The marketers that said recruitment businesses should increase their spend on marketing are talking rubbish and are out of touch.

June 24, 2020

OK, so this title was a bit clickbaity, but I do think that to simply decree “in a crisis you should spend more on marketing” is naïve and poor advice.  Unless of course you had zero marketing budget to begin with!

 

You won’t find anyone as passionate about marketing as me.  Within recruitment I am the biggest advocate of marketing within the sector; after all I’ve built a business on it.  But let’s be realistic.  To tell a CEO, MD or owner to invest more in marketing shows the very worst of what marketers stand for and more importantly lives up to the stereotype that we are out of touch.

 

In any downturn, recruitment revenues are hit first and often hard.  Cashflow becomes harder to manage and most recruitment businesses do not have significant funds to weather the storm unabraded.

 

So for a marketing function or anyone external to espouse that they should be increasing their marketing spend, by citing examples where companies have done this and been successful, is not only insensitive to the realities that sit in recruitment, but is fundamentally bad business advice.  Of course marketing budgets should not be increased; that would be madness.

 

Not only that, but the optics of having to make decent people redundant whilst implementing a major investment into marketing also is not great either.  Both internally and externally.

 

Many CEOs, MDs and founders have never done marketing before.  They are looking for advice, support and consultancy.  But with advice such as “we need to spend more”, marketers do themselves a disservice and disembowel any level of credibility.  They forget that even keeping the marketing budget at the same level is an increase in real terms.

 

But here’s the thing: decreasing marketing spend does not have to mean decreasing marketing activity.  You see the first thing any marketer should do in a downturn is say “what can we cut, what can we do differently and what can we do for free.”  Most importantly “what can we do to support the business now on reduced budget”.  It’s not about ideology or theory, it is about rolling up your sleeves and going to war for your business.

 

The next thing that should have been done is that the marketing plan and strategy is revisited – and urgently.  Think of it in military terms – we are being attacked now; what can we do to stem the tide rather than what is our long term strategic aim the other side of the war.  And this is where marketing functions earn their money.  Because the reality is that there is a lot you can do without having to spend more money.
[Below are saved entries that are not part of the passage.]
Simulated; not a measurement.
{"what": "the O 1s and Si 2p XPS lines at a defect", "defect": "a dangling bond on Si, backed by three O", "passivant": "O", "place": "3.1 Å into the amorphous SiO₂ from interface 1, Si(001) under SiO₂", "stack": "SiO₂ on Si(001)", "model": "The clean cell has 258 atoms and is 12.2 × 12.2 Å in the plane. It repeats 18 Å of Si and 12 Å of amorphous SiO₂, with no vacuum. In the plane the Si has r²SCAN's lattice constant (a = 5.444 Å). The film is one small, fully bonded network of about 2.3 g/cm³, which stands in for the glass. The channel's atoms with one, two and three bonds to O number 2, 6 and 2 at interface 1, and 4, 5 and 2 at interface 2. The cell is one of 48 networks that were annealed by switching bonds under a model of springs, with six H atoms on chosen sorts of site. The learned potential PET-MAD relaxed the lowest, and r²SCAN chose among eight for a low energy, a clean gap, a small field in the channel and a usual density. The cell was aged until 47 anneals and pushes with PET-MAD proposed nothing that r²SCAN put 0.01 eV lower. r²SCAN then relaxed its atoms and its period. A real interface has many local structures, and this is only one.", "method": "XPS binding energies by ΔSCF in VASP 6.6.1, with plane waves to 420 eV and PAW potentials, in the screened hybrid HSE06, the meta-GGA r²SCAN and the GGA PBEsol, each self-consistent. A binding energy is the total energy with one core electron taken from one atom, less the ground state's, with the atoms held. The valence electrons relax about the hole. The hole is spherical and has no spin, and the other core electrons are frozen, so there are no multiplets, spin–orbit splittings, satellites or widths. The structures were relaxed beforehand in our DFT code's HSE06. The runs have the one k-point (¼, ¼, ¼). The electron leaves the cell, and the hole's periodic images are removed by this study's own solution of Komsa and Pasquarello's model, with the layers' calculated optical permittivities. That leaves a lone hole at its nearest interface, with the thick layer on each side going on for ever, and with any layer of under 8.5 Å between them as it is. No layer has free carriers. The defect has the lowest form that a search found near its site, from starts that were built by rule or proposed by learned potentials. It's named as it was built, and its bonds show what it became. Only a few of the added and near atoms have a hole. Most near ones were picked for a bond to an added atom or for the largest change of their potential in our DFT code, so they aren't typical. Each charge has the spin that a search for lower electronic states found in our DFT code, and keeps it with the hole. Of the charges that stayed at the defect, those given are up to three that HSE06 has lowest as the Fermi level crosses the gap of Si, with the one at its top, and the neutral one of a bare O vacancy. None past ±4 was tried. The defect's own images are removed by that model too, with static permittivities, and its cell is lined up with the clean stack at the far atoms. The PAW files are H, O and Si_GW. VASP's warning from BRMIX comes once, as a charged cell's run starts from neutral atoms' densities, and is harmless there. Where mixing didn't settle, a run went on by direct minimisation, and any error from FEXCP is that first try's.", "known_errors": "Against measurements, this study's HSE06 values (r²SCAN's at metals) were off on average by 0.33 eV (27.8%) in 50 shifts of atoms at interfaces or defects (with the right sign in 46 of the 46 of 0.3 eV or more), 0.35 eV (12.6%) in 17 shifts between layers (with the right sign in 17 of the 17 of 0.3 eV or more) and 0.40 eV (40% of a typical shift of 1 eV) in 35 lines counted from another element's or from a metal's Fermi level. Our marks are 25% with nine right signs in ten for each of the first two groups, and 0.5 eV for the third. By those, the first misses. Without GeO₂'s values, whose miss led us to change Ge's PAW file, the first group was 0.30 eV (25.6%) off, and the first misses. 60 more measured values have no calculated one, and some of those are still to come. A measured peak's assignment to a bonding is itself often inferred, and some were measured on another shell, as Ga's and Ge's 3d. Of the shifts in the first two groups, O's 14 were 0.56 eV (32.8%) off; Si's 34 were 0.18 eV (9.1%) off. As a test of the frozen core, HSE06's shifts between gas molecules were set against all-electron ΔSCF in PySCF: O 1s was, on average over 15 shifts, 0.02 eV (1%) off; Si 2p was, on average over 5 shifts, 0.26 eV (12%) too large. In r²SCAN, a cell of twice the area moved six shifts in three clean stacks by up to 0.04 eV (4% of a shift of 1 eV), and a 4 × 4 mesh of k-points by up to 0.01. A shift between two layers includes this model's interface dipole. Its error can only be judged from the band offsets, which have the functional's own error too. In our DFT code's HSE06 its barrier for holes from Si into amorphous SiO₂, as a mean over its interfaces, is 0.74 eV (17%) under the median of 4 laboratories' measurements. Over this study's defects the size checks average 0.02, 0.03 and 0.07 eV at charges 0, ±1 and ±2 (about 9, 3 and 6% of the initial-state changes), though far-reaching forms have none. At ±3 and ±4, where few have one, the correction for the defect's images averages 0.4 eV (25%). Where r²SCAN's hole drew electrons, HSE06's line was 0.08 eV off in one test (about 5% of such a change).", "notes": ["With the defect in charge −1, the stack's own bond O140–H141 has broken."], "conventions": "A shift is positive where the binding energy is higher, and counts from a layer's mean line in the clean stack: O 1s from that of the amorphous SiO₂ and Si 2p from that of the Si. A mean line is that of the layer's regular inner atoms, with their mean initial state and the mean screening of up to three of them. A shift's initial-state part is that of the core's Kohn–Sham level in the ground state, and its final-state part is the rest, which comes from how the hole is screened. Each binding energy is calculated as a difference from the same line in a gas, and put on an absolute scale by the measured O 1s at 539.9 eV in H₂O (as given in Huang, J. Chem. Theory Comput., 20, 7990, 2024) and Si 2p at 107.3 eV in SiH₄ (as given in Ozaki, arXiv:1607.05544, 2016). A shift uses no measured value. The valence edge of Si is its bulk's, at the layer's middle in the clean stack, in each functional's own bands, and a crystal's includes spin–orbit coupling. Its distance from this cell's last filled level is our DFT code's, with r²SCAN's for PBEsol. A measurement from the Fermi level is higher by that level's height over the edge. An IAO charge is an atom's charge in our DFT code's intrinsic atomic orbitals, in HSE06, without the hole. Atoms keep their numbers in the clean stack. A depth counts from the plane that divides two layers, which an interface's own atoms can lie on either side of. Both interfaces are Si(001) under SiO₂. Added atoms follow the last. A change is an atom's binding energy with the defect, less its own in the clean stack. Places in Å count from the defect's centre, with z across the layers.", "mean_lines_of_the_clean_stack": [{"line": "Si 2p", "layer": "Si", "inner_atoms": 90, "of_which_a_hole_counts_in_the_mean": 1, "shift_eV": "the zero", "Si 2p binding energy from the valence edge of Si, eV": {"HSE06": 99.15, "r²SCAN": 99.29, "PBEsol": 99.62}, "standard_deviation_of_their_initial_state_shifts_in_PBEsol_eV": 0.07, "slope_of_the_layer's_initial_state_shifts_along_z_in_PBEsol_eV_per_nm": 0.03, "part of the line that is screening by the other layers, in the continuum model, eV": 0.02}, {"line": "Si 2p", "layer": "amorphous SiO₂", "inner_atoms": 23, "of_which_a_hole_counts_in_the_mean": 3, "shift_eV": {"HSE06": 4.09, "r²SCAN": 4.21, "PBEsol": 3.82}, "Si 2p binding energy from the valence edge of Si, eV": {"HSE06": 103.24, "r²SCAN": 103.5, "PBEsol": 103.43}, "standard_deviation_of_their_initial_state_shifts_in_PBEsol_eV": 0.13, "slope_of_the_layer's_initial_state_shifts_along_z_in_PBEsol_eV_per_nm": 0.11, "part of the line that is screening by the other layers, in the continuum model, eV": -0.22}, {"line": "O 1s", "layer": "amorphous SiO₂", "inner_atoms": 42, "of_which_a_hole_counts_in_the_mean": 3, "shift_eV": "the zero", "O 1s binding energy from the valence edge of Si, eV": {"HSE06": 532.3, "r²SCAN": 532.63, "PBEsol": 532.79}, "standard_deviation_of_their_initial_state_shifts_in_PBEsol_eV": 0.1, "slope_of_the_layer's_initial_state_shifts_along_z_in_PBEsol_eV_per_nm": 0.11, "part of the line that is screening by the other layers, in the continuum model, eV": -0.22}], "the_same_atoms_in_the_clean_stack": [{"atom": "Si138", "place": "3.1 Å into the amorphous SiO₂ from interface 1", "bonds_angstrom": {"H139": 1.46, "O241": 1.616, "O177": 1.62, "O176": 1.642}, "iao_charge": 1.56, "Si 2p shift, eV": {"HSE06": 3.31, "r²SCAN": 3.43, "PBEsol": 3.08}, "parts_of_PBEsol's_shift_eV": {"initial_state": 0.91, "final_state": 2.17}}, {"atom": "O140", "place": "3.8 Å into the amorphous SiO₂ from interface 1", "bonds_angstrom": {"H141": 0.96, "Si165": 1.611}, "bond_angles_degrees": [115], "iao_charge": -0.85, "O 1s shift, eV": {"HSE06": -0.11, "r²SCAN": -0.13, "PBEsol": -0.18}, "parts_of_PBEsol's_shift_eV": {"initial_state": -0.42, "final_state": 0.24}}], "with_the_defect": [{"charge": "−1", "net_spin_moment_mu_B": 0, "Fermi levels at which our DFT code's HSE06 has it lowest of the charges that stayed at the defect, in eV over the valence edge of Si where that layer comes nearest, in a gap of 1.13 eV": [0.0, 1.13], "place": "3.0 Å into the amorphous SiO₂ from interface 1", "new_bonds_angstrom": {"Si138–O259": 1.57, "H141–O259": 1.05}, "broken_bonds_angstrom": {"O140–H141": 1.46}, "atoms_with_a_hole": [{"atom": "O259", "which": "added", "place": "2.8 Å into the amorphous SiO₂ from interface 1", "bonds_angstrom": {"H141": 1.047, "Si138": 1.574}, "bond_angles_degrees": [119], "iao_charge": -0.89, "O 1s shift, eV": {"HSE06": -2.5, "r²SCAN": -2.49, "PBEsol": -2.4}, "parts_of_PBEsol's_shift_eV": {"initial_state": -2.31, "final_state": -0.09}}, {"atom": "Si138", "which": "bonded to the added O", "place": "3.2 Å into the amorphous SiO₂ from interface 1", "bonds_angstrom": {"O259": 1.574, "O241": 1.619, "O177": 1.639, "O176": 1.658}, "iao_charge": 1.82, "Si 2p shift, eV": {"HSE06": 2.5, "r²SCAN": 2.62, "PBEsol": 2.29}, "parts_of_PBEsol's_shift_eV": {"initial_state": 0.06, "final_state": 2.23}, "change_eV": {"HSE06": -0.81, "r²SCAN": -0.81, "PBEsol": -0.79}, "parts_of_PBEsol's_change_eV": {"initial_state": -0.85, "final_state": 0.06}}, {"atom": "O140", "which": "2.9 Å from the defect's centre", "place": "3.7 Å into the amorphous SiO₂ from interface 1", "bonds_angstrom": {"Si165": 1.546}, "iao_charge": -0.99, "O 1s shift, eV": {"HSE06": -4.27, "r²SCAN": -4.21, "PBEsol": -4.03}, "parts_of_PBEsol's_shift_eV": {"initial_state": -3.48, "final_state": -0.55}, "change_eV": {"HSE06": -4.16, "r²SCAN": -4.08, "PBEsol": -3.86}, "parts_of_PBEsol's_change_eV": {"initial_state": -3.05, "final_state": -0.81}}], "near_atoms_angstrom": {"Si138": [0.68, 0.37, 0.17], "O259": [-0.68, -0.37, -0.17], "H141": [-0.84, -1.33, 0.2], "O241": [1.77, -0.64, 0.8], "O176": [1.37, 1.08, -1.16], "O177": [0.54, 1.59, 1.25], "O140": [-0.97, -2.68, 0.74], "Si167": [2.53, -1.7, 1.72], "Si148": [1.74, 2.55, -1.72], "Si157": [1.52, 2.37, 2.25], "O182": [-0.48, -0.08, -3.67], "O183": [0.26, -2.51, -2.83], "O256": [-1.56, 2.06, -2.8], "O247": [-2.04, 3.22, -0.52], "O207": [0.37, 3.47, -1.73], "O208": [3.06, 2.33, 1.7], "O258": [1.44, 1.69, 3.73], "Si165": [-2.02, -3.81, 0.68], "O232": [2.79, 3.31, -0.76]}, "PBEsol's initial-state changes of the near atoms' lines, with no hole, eV": {"Si138 2p": -0.85, "O241 1s": -0.96, "O176 1s": -0.7, "O177 1s": -0.79, "O140 1s": -3.05, "Si167 2p": -0.77, "Si148 2p": -0.47, "Si157 2p": -0.6, "O182 1s": -0.37, "O183 1s": -0.5, "O256 1s": -0.39, "O247 1s": -0.46, "O207 1s": -0.43, "O208 1s": -0.54, "O258 1s": -0.53, "Si165 2p": -1.72, "O232 1s": -0.41}}], "agreement_of_the_functionals_on_the_changes": {"margin": 0.1, "all methods": {"on_each_atom's_sign": {"agree": 2, "disagree": 0}, "on_each_pair's_order": {"agree": 1, "disagree": 0}}, "r²SCAN against HSE06": {"on_each_atom's_sign": {"agree": 2, "disagree": 0}, "on_each_pair's_order": {"agree": 1, "disagree": 0}, "mean_difference": 0.04, "mean_absolute_difference_as_percent_of_the_mean_size": 1.6, "mean_absolute_difference_in_changes_between_atoms_as_percent_of_their_mean_size": 2.4}, "PBEsol against HSE06": {"on_each_atom's_sign": {"agree": 2, "disagree": 0}, "on_each_pair's_order": {"agree": 1, "disagree": 0}, "mean_difference": 0.16, "mean_absolute_difference_as_percent_of_the_mean_size": 6.4, "mean_absolute_difference_in_changes_between_atoms_as_percent_of_their_mean_size": 8.4}}, "median minutes for one hole on 32 CPUs, with each functional starting from the last one's orbitals": {"PBEsol": 4.9, "r²SCAN": 5.8, "HSE06": 21.1}, "run_times": ["single points of the ground state in VASP, in PBEsol, then r²SCAN, then HSE06, 2 runs (258 atoms): 2,171 to 2,260 s each on 32 vCPUs (AMD EPYC, Intel Xeon).", "single points with a core hole in VASP, in PBEsol, then r²SCAN, then HSE06, 12 runs (258 atoms): 1,128 to 2,900 s each on 32 vCPUs (AMD EPYC, Intel Xeon)."]}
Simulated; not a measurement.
{"formula": "CrFe3", "space_group": "Immm", "property": "plasma frequency and Fermi velocity", "method": {"name": "r²SCAN", "program": "The DFT code and BoltzTraP2 26.3.1", "known_error": "In our tests on 28 metals, its plasma frequencies missed the measured ones by 13% in the median and were mostly too high, most of all in the magnets Fe and FeSn, at 1.7 and 2.6 times the measured."}, "notes": ["BoltzTraP2 interpolated the bands from 639 irreducible k-points. The sums over the Fermi surface are at 300 K, without spin–orbit coupling. The plasma frequency is Drude's, unscreened. All electrons are taken to have one mean free path λ, which isn't calculated. Correlations that make electrons heavier are left out.", "These are the figures of the magnetic order that is given, and can change much with that order.", "The remaining notes are on the crystal's structure and ground state.", "r²SCAN puts the magnetic metals Cr, Fe and Co too low in energy beside many of their compounds, so one that has been made can seem unstable, most of all where that element is among its competing phases.", "r²SCAN can give a metal moments that are too large, or that the real one lacks, and can choose the wrong order."], "values": {"plasma_frequency_eV": 4.24, "rms_fermi_velocity_1e5_m_per_s": 3.36, "resistivity_times_mean_free_path_1e-16_ohm_m2": 10.0, "lowest_plasma_frequency_eV": 3.72, "highest_plasma_frequency_eV": 4.63, "resistivity_times_mean_free_path_along_best_axis_1e-16_ohm_m2": 8.25, "resistivity_times_mean_free_path_along_worst_axis_1e-16_ohm_m2": 13.7, "spin_polarisation_of_current_percent": -8}, "structure": {"cell": {"a": 2.917, "b": 4.012, "c": 8.078}, "sites": [["Cr", "2a", 0, 0, 0], ["Fe", "2c", 0.5, 0.5, 0], ["Fe", "4j", 0.5, 0, 0.2526]], "relaxed_in": "r²SCAN", "starting_structure": "a calculated one from the Alexandria database"}, "ground_state": {"method": "r²SCAN", "program": "dft", "energy_above_hull_meV_per_atom": 122, "magnetic_order": "ferrimagnetic"}, "notes_on_the_results": {"notes": ["The plasma frequency is 4.63 eV along a, 4.30 along b and 3.72 along c, with a root mean square of 4.24.", "The resistivity times λ is 8.25 × 10⁻¹⁶ Ω m² along a, 9.52 along b and 13.7 along c, with a harmonic mean of 10.0.", "The mean plasma frequency is 2.87 eV for the majority spin and 3.12 eV for the minority spin, which add in squares. In these sums the two spins have 0.30 and 0.42 states per eV and atom, with root-mean-square velocities of 3.54 and 3.22 × 10⁵ m/s. With one relaxation time, the current's spin polarisation is 8%, in favour of the minority spin."]}, "run_times": {"this_property": ["r²SCAN single point with band energies, 3 runs (4 atoms, 4,320 k-points, spin-polarised): from 18 s (bands at 249 k-points) to 26 s (bands at 639 k-points) on 16 vCPUs (Intel Xeon), summing to 63 s.", "BoltzTraP2, band interpolation and Boltzmann transport, 2 runs (4 atoms, 10 bands): 7 s (249 irreducible k-points) and 9 s (639 irreducible k-points) on 4 vCPUs (AMD EPYC).", "Together these used 18 vCPU-minutes."]}}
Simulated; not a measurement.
{"formula": "BaZn2(AsO4)2", "space_group": "P2_1/c", "property": "point defect", "of": {"defect": "As on Zn's site", "site": ["Zn", "4e", 0.4291, 0.0758, 0.7194]}, "method": {"name": "r²SCAN supercell at one k-point, searched from several starting structures in PBEsol, corrected for its size, and set against HSE06's band edges", "program": "VASP 6.6.1, with our DFT code for the band edges and the permittivity, and pydefect 0.10.1 for the correction"}, "notes": ["Charges from +3 to +1 were calculated, in a supercell of 104 atoms whose images lie 12.7 Å apart. There, at one mean-value k-point, away from Γ, VASP relaxed twelve defect structures with PBEsol, and then, with r²SCAN, the best at each charge that the defect held. A relaxation stops, often at its first step in the second functional, once it is predicted to gain under 4 meV more in the first or 8 meV in the second, and that gain is counted. One that runs out of steps may have up to 50 meV left. The size correction (after Kumagai and Oba) uses a static permittivity of 7.2 to 7.5 by axis. Of two sites it is on the one that is lowest at a charge of +3, by 0.06 eV in PBEsol. Its other charges were started only there, and on another site its levels may differ.", "The remaining notes are on the crystal's structure and ground state.", "The gap in r²SCAN is typically 20 to 30% too narrow, by our tests."], "caution": "Some of these results are doubtful; see the notes after them.", "structure": {"cell": {"a": 8.831, "b": 10.027, "c": 9.405, "beta": 91.41}, "sites": [["Ba", "4e", 0.2491, 0.0855, 0.1097], ["Zn", "4e", 0.0804, 0.6857, 0.0568], ["Zn", "4e", 0.4291, 0.0758, 0.7194], ["As", "4e", 0.0598, 0.0861, 0.7431], ["As", "4e", 0.4476, 0.7007, 0.067], ["O", "4e", 0.0093, 0.0638, 0.3076], ["O", "4e", 0.06, 0.1958, 0.6081], ["O", "4e", 0.0547, 0.6308, 0.6226], ["O", "4e", 0.2364, 0.08, 0.8174], ["O", "4e", 0.282, 0.6424, 0.0018], ["O", "4e", 0.4195, 0.1942, 0.5594], ["O", "4e", 0.4383, 0.6381, 0.6206], ["O", "4e", 0.4903, 0.1032, 0.2959]], "relaxed_in": "r²SCAN", "starting_structure": "a measured one from the Crystallography Open Database"}, "values": {"host_band_gap_eV": 5.2, "stable_charges": [1], "further_charges_may_be_stable": true, "transition_levels": [], "formation_energy_with_fermi_level_at_valence_band_top_eV": {"+1": -1.55}, "formation_energy_with_fermi_level_in_mid_gap_eV": 1.05, "growth_for_these_energies": {"favours_the_defect": "most", "chemical_potentials_from_elements_at_0_K_eV": {"As": -0.71, "Zn": -1.97}, "in_equilibrium_with": ["solid As₂O₃ from the Materials Project", "solid Ba₂As₂O₇ from the Materials Project"]}, "opposite_growth": {"chemical_potentials_from_elements_at_0_K_eV": {"As": -2.55, "Zn": -2.17}, "in_equilibrium_with": ["O₂ gas at 1000 K and 1 bar", "solid ZnO from the Materials Project", "solid Ba₃(AsO₄)₂ from the Materials Project"], "adds_to_formation_energy_eV": 1.64}}, "ground_state": {"method": "r²SCAN", "program": "our DFT code", "energy_above_hull_meV_per_atom": 0, "magnetic_order": "none"}, "notes_on_the_results": {"notes": ["Aligned by the mean electrostatic potential, HSE06's valence-band top lies 0.90 eV below r²SCAN's, and its conduction-band bottom 0.44 eV above r²SCAN's, whose gap is 3.86 eV with the supercell's settings. Unless it is said below, a deep level stays put while those edges move, so its depth changes by that edge's shift.", "At a charge of +3, it has 4 O at 1.71 Å, where Zn had 4 O at 1.92 to 1.98 Å. At a charge of +1, it has 4 O at 1.83 to 2.16 Å, where Zn had 4 O at 1.92 to 1.98 Å, and lies 0.4 Å off the site, and one O atom has moved 0.8 Å off its site.", "The following capture's numbers are only for information, and aren't settled, since the energy of one of its two charges isn't. At a charge of +3 the defect can capture an electron from the conduction-band bottom, which frees 3.43 eV. The atoms then move, by 6.0 amu^½ Å in mass-weighted distance, and give 1.70 eV to phonons, so the emission peaks at 1.74 eV. Of that relaxation, 0.35 eV is the correction for the cell's size, mostly for the ions' polarisation beyond it. The motion and its forces are only those within the cell. By the forces that set off that motion, the phonons' mean energy is 52 meV, and so the Huang–Rhys factor is 33. That makes the band 0.70 eV wide at half its height in the cold, and 0.80 eV at 300 K. The two states' parabolas cross 0.44 eV up, which is the classical barrier to capture without light. Any error in HSE06's gap passes into these energies. This capture is at the level (+3/+2), 1.76 eV above the valence-band top and 3.43 eV below the conduction-band bottom. That isn't among the levels above, since the state at a charge of +2 misses being stable by 0.24 eV where it comes nearest. In that state, with one unpaired electron and 76% of the atoms' spin on one As and two O, it has 4 O at 1.78 to 1.93 Å, where Zn had 4 O at 1.92 to 1.98 Å.", "No run was made at a negative charge, since the search stops where PBEsol shows no level of the defect's own for more electrons, so such a state isn't ruled out. No search was made for a distortion that traps its electron on the host's atoms, and one so light is taken to stay free.", "At a charge of +3, but for the move of the valence-band top to HSE06's, holes are bound hardly more deeply than in the perfect crystal, if at all, and may lie on the host. So that charge isn't counted. Whether a charge more positive than +1 is stable isn't known, since that turns on an energy that this method can't give. No charge more negative than +1 was calculated. The defect may rearrange again to take more carriers, so which of those are stable isn't known.", "These numbers aren't settled, and are only for information. With the Fermi level at the valence-band top, the formation energy came out at −4.59 eV at a charge of +3, −2.83 eV at +2 and 3.54 eV at 0. Counted from the valence-band top, the runs put the level (+3/+1) at 1.52 eV and the level (+1/0) at 5.08 eV.", "O₂ is taken as no richer than at 1000 K and 1 bar, and all else is at 0 K. With the Fermi level less than 1.55 eV above the valence-band top its energy is below zero, so it would form until it had pushed the Fermi level back.", "Only the nearest neighbours are listed, so longer bonds may be left out. HSE06 often makes so wide a gap too narrow, by a few tenths of an eV or, in the widest, by over 2 eV, so levels may lie further from one edge or both than is given, and one just inside the true gap may be missed. The edges' error also passes into the formation energies of charged states, and of those with a shallow or localised carrier."], "on_the_method": {"known_error": "This sort of defect wasn't checked systematically, but donors' levels deeper than 0.1 eV were 0.4 eV from measured ones on average, and anion vacancies' 0.6 eV; formation energies were 0.5 eV off for Schottky and Frenkel pairs, nearly all in halides, and a like calculation of neutral oxygen vacancies was 0.8 eV off."}}, "run_times": {"this_property": ["Our DFT code, r²SCAN single point (52 atoms, 16 k-points): 13 s on 16 vCPUs (AMD EPYC).", "Our DFT code, HSE06 single point (52 atoms, 8 k-points): 4.2 min on 32 vCPUs (AMD EPYC).", "Our DFT code, r²SCAN single point with band energies (52 atoms, 24 k-points, bands at 4 k-points): 19 s on 16 vCPUs (AMD EPYC).", "Our DFT code, r²SCAN DFPT Γ-point phonons, permittivity and Born charges with their ground state (52 atoms, 16 k-points, further k-points of its own for the field's response): 4.8 min on 16 vCPUs (AMD EPYC).", "pydefect, finite-size charge corrections, 17 runs: 2 to 3 s each on 4 vCPUs (AMD EPYC), summing to 38 s.", "Its runs, timed or not, include those on the perfect crystal, and any on an element, but not those behind its hull of competing phases."]}}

Or where you can shift budget so that yes, you do invest in new things, but overall the cost remains the same or less.  In fact, a great marketing function will be able to do more with the same or less money during tough times.

 

The challenge many marketers are facing is that they have never experienced a downturn.  Many in the industry were not around in 2008 and if they were the vast majority were in junior roles.  So to be a true business partner is challenging.  But what is clear is that you need to pivot fast.  You need to not just engage the senior leadership team, but also the recruiters; the foot soldiers who are going to help you trade out of this mess.  Now’s not the time to be evangelical.  Marketing is there to support sales, not the sales team there to support a marketing function.  If that’s not understood then there is a problem.

 

The output, and maybe even the skills makeup, of the marketing function WILL have to look very differently to how it did in February of this year.  It doesn’t mean things can’t return to normal in time, but it does mean that in the short term the marketing function has to look differently.   Activity has to be different.  Yes; we still need an eye on the future, but the immediacy of business development is important.  So marketing needs to be transactional, it needs to be there to support immediate business development.

 

You can and should be doing more.  And yes you do need to be investing more – but more time, more resource (in terms of how consultants interact with marketing etc, and training opportunities) and more focus.  But more money – no.  There is no reason why your recruitment marketing function cannot be doing more for less overall cost.